The authors - part of the Reproducibility Project: Psychology, and led by Brian Nosek - emphasize that a failure to reproduce does not necessarily mean the original report was incorrect, but say that their results do provide evidence toward the challenges of reproducing research findings, including identifying predictors of reproducibility and practices to improve it. Nosek and colleagues were motivated to undertake this collaborative project given continued concerns regarding reproducibility across scientific disciplines. They designed an open study in which teams of psychologists selected studies for replication from the 2008 issues of three leading psychology journals, then conducted the studies, analyzed and summarized the data, and posted their methods on a public website for further scrutiny. Between November 2011 and December 2014, 100 replications of studies featuring many different research designs were completed by 270 contributing authors worldwide.

Determining what constituted a successful replication was challenging, say the authors, as a replication can take varying forms, but Nosek and colleagues determined this through five complementary indicators. The most likely predictor of replication success, they found, was not related to the characteristics of the teams conducting the research (e.g., experience and expertise) but rather the variation in the strength of initial evidence (e.g., the original P value).

A common weakness among psychology papers is to treat P<0.05 as a significant effect. In the real world of statistics, such a P value means results could be wrong over 30 percent of the time, because of false positives.
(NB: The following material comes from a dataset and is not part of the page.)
With LDA, we obtain for Hf₂CN in P4/mmm a mean density of states in a window of roughly ±0.4 eV centred on EF of 0.220 states/eV per atom and a HfN–HfC mixing energy (Fm3̄m endmembers as reference) of -59.06 meV atom⁻¹. Calculations on the (112̄0) face of YScAlN₃ in P3m1 (9.6 Å film) with PBE yield an ionization energy of 3.19 eV. Calculations on KNaNb2O6 in R3 with PBEsol yield a calculated band gap of 2.39 eV. With PBEsol+D3, we obtain for the (110) surface of 3C-SiC in F-43m (9.3 Å film, hydrogen-capped) a conduction band minimum below the vacuum level of 3.13 eV. Calculations on HfTiMo2C4 in C2/m with PBE (remark: without LO-TO splitting) yield a highest Γ-point phonon frequency of 712 cm-1. With PBEsol, we obtain for the (010) face of eta-AuSn₄ in Ccce (11.8 Å film) a workfunction of 4.08 eV. Calculations on a slab model of the (110) surface of AlNi (about 10 Å thick, with Sn for the outermost Al) with PBE yield a mean nearest-neighbour distance of 2.481 Å, a separation of the outermost nuclei along the surface normal of 9.190 Å and a shortest interatomic distance between a substituted site and the remainder of the film of 2.588 Å. Calculations on the (111) surface of In in Im-3m (5.5 Å film) with PBE+D3(BJ) yield a workfunction of 4.08 eV. As measured, In (phase not stated) has a work function of 4.12 eV (polycrystal or average over low-index faces). With PET-OMAD-S+D3(BJ) (machine-learned potential), we obtain for ordered Bi₄Te₀.₅Se₂.₅ in P2/m an E_form of -0.25 eV/atom. With PBE, we obtain for the (101) face of θ-Al₂Cu in I4/mcm (3.7 Å film) a mean density of states in a window of roughly ±0.2 eV centred on EF of 0.524 states/eV per atom. With PBE, we obtain for a Mn dopant on a Fe site (MnFe) in iron palladium (FePd) in R3̄m (1 in 16) a cell length a of 2.730 Å, a lattice parameter c of 13.03 Å, an average of the 12 shortest interatomic distances from the doping site of 2.741 Å and a change in cell volume per atom of 0.575 %. Calculations on the (110) face of disilicon dinitride oxide (Si₂N₂O) in Cmc2₁ (4.7 Å film) with HSE06@PBE yield a calculated band gap of 4.87 eV. Calculations on a C dopant on an As site (CAs) in Ga₃BAs₄ in P4̄3m (1 in 16) with PBE (remark: doubtful) yield a substitution energy of 2.00 eV. Calculations on a slab model of the (112̄0) surface of ordered Cs₀.₅Rb₀.₅I (about 11 Å thick ({110} on the underlying cubic axes), with K for the outermost Rb) with PBE yield a calculated band gap of 3.43 eV. With PBE, we obtain for the (100) face of W₄BO in I4̄m2 (8.7 Å film) a calculated band gap of 0.00 eV. Calculations on the (010) face of alpha′-gallium sesquisulfide in Cc (13.1 Å film) with PBEsol yield an ionization energy of 6.15 eV. With PBEsol, we obtain for a neutral vacancy on the Si sublattice (VSi) in NbSiC₂ in P6₃mc (32-atom cell, from the pure elements) an energy of formation of 4.56 eV. Calculations on PbAs₂O₆ in P3̄1m with PBE yield a highest phonon frequency at q = 0 for the cell used in the calculation of 693.0 cm-1. Calculations on the (100) face of tetragonal strontium hafnium oxide in I4/mcm (11.6 Å film) with PBEsol (remark: doubtful: it includes the strain energy of another functional's geometry) yield a surface energy σ of 1.30 J/m^2. Calculations on the (010) face of ordered NbAs₀.₅P₀.₅ in Cm (5.1 Å film) with PET-OMat-S (machine-learned potential) yield a surface energy σ of 2.33 J/m^2. With WC, we obtain for Mg₂Sc in P6₃/mmc a mean density of states in a window of roughly ±0.4 eV centred on EF of 1.070 states/eV per atom. Calculations on the (101̄0) face of In₃Al₃SbP₂As₃ in P31m (12.4 Å film) with PET-OMat-S (machine-learned potential) yield a surface energy σ of 0.48 J/m^2. With LDA, we obtain for the (100) face of LiAg₃ in I4/mmm (3.9 Å film) (remark: doubtful) a mean density of states in a window of roughly ±0.2 eV centred on EF of 0.197 states/eV per atom. Calculations on a 2D slab of WMoS₂Se₂ in Cm (3 layers) with PBE+D3(BJ) yield an ionization energy of 5.02 eV. Calculations on a Ge dopant on a Si site (GeSi) in ZnSiPAs in Cc (1 in 8) with PBEsol yield a cell length a of 7.755 Å, a unit cell dimension b of 7.763 Å, a lattice parameter c of 6.580 Å, an average of the 4 shortest interatomic distances from the doping site of 2.379 Å and a change in cell volume per atom of 0.618 %. Calculations on K₂MgCrF₆ in I4/mmm with LDA (remark: doubtful) yield a direction-averaged hole mass mh (harmonic mean) of 9.291 mₑ. With RPBE, we obtain for the (001) face of ordered TiGe₀.₅Si₁.₅ in P2/c (8.6 Å film) (remark: doubtful: it includes the strain energy of another functional's geometry) a surface energy σ of 1.55 J/m^2. With HSE06, we obtain for LiF2H in R-3m a calculated maximum bandgap in the neighbourhood of the Fermi energy of 10.35 eV and a calculated gap between the highest occupied and lowest unoccupied levels of 10.35 eV. With HSE06@PBE, we obtain for a 2D slab of BiSbTe₃ in R3m (3 layers) (remark: doubtful) an ionization energy of 4.83 eV. With PBE, we obtain for the (112̄0) face of ordered Ge₀.₂₅Si₀.₇₅ in R3m (5.8 Å film, hydrogen-capped) a calculated smallest valence-to-conduction band gap at the same k-point of 1.622 eV. Calculations on a 2D slab of W₂MoReSe₄S₄ with PBEsol (remark: doubtful) yield a mean density of states in a window of roughly ±0.4 eV centred on EF of 0.357 states/eV per atom and a spin polarisation near the Fermi level of 18.66 %. Calculations on B33 HfNi with PBEsol yield a cell length a of 3.214 Å, a unit cell dimension b of 9.704 Å, a lattice parameter c of 4.010 Å, a density of 12.60 g/cm3, a mean nearest-neighbour distance of 2.604 Å and a separation of the closest pair of atoms of 2.582 Å. Experimentally, HfNi (Cmcm) has a = 3.202, b = 9.758, c = 4.095 Å (polycrystal, 295 K, X-ray diffraction, on the paper's own axes).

Nosek and colleagues found that original studies with P values very close to 0.05 were much less likely to reproduce compared to ones that were closer to zero. The efforts of this group increase confidence in the reliability of the original study results in some cases, and in others, suggest that more investigation is needed to establish validity of the original findings. 

In general, surprising effects were less reproducible, say the authors, as were effects for which it was more challenging to conduct the replication.

The authors invite other investigators to develop alternative indicators to explore the roles of expertise and quality in reproducibility on this open dataset available at https:/​/​osf.​io/​ezcuj/​wiki/​home/​.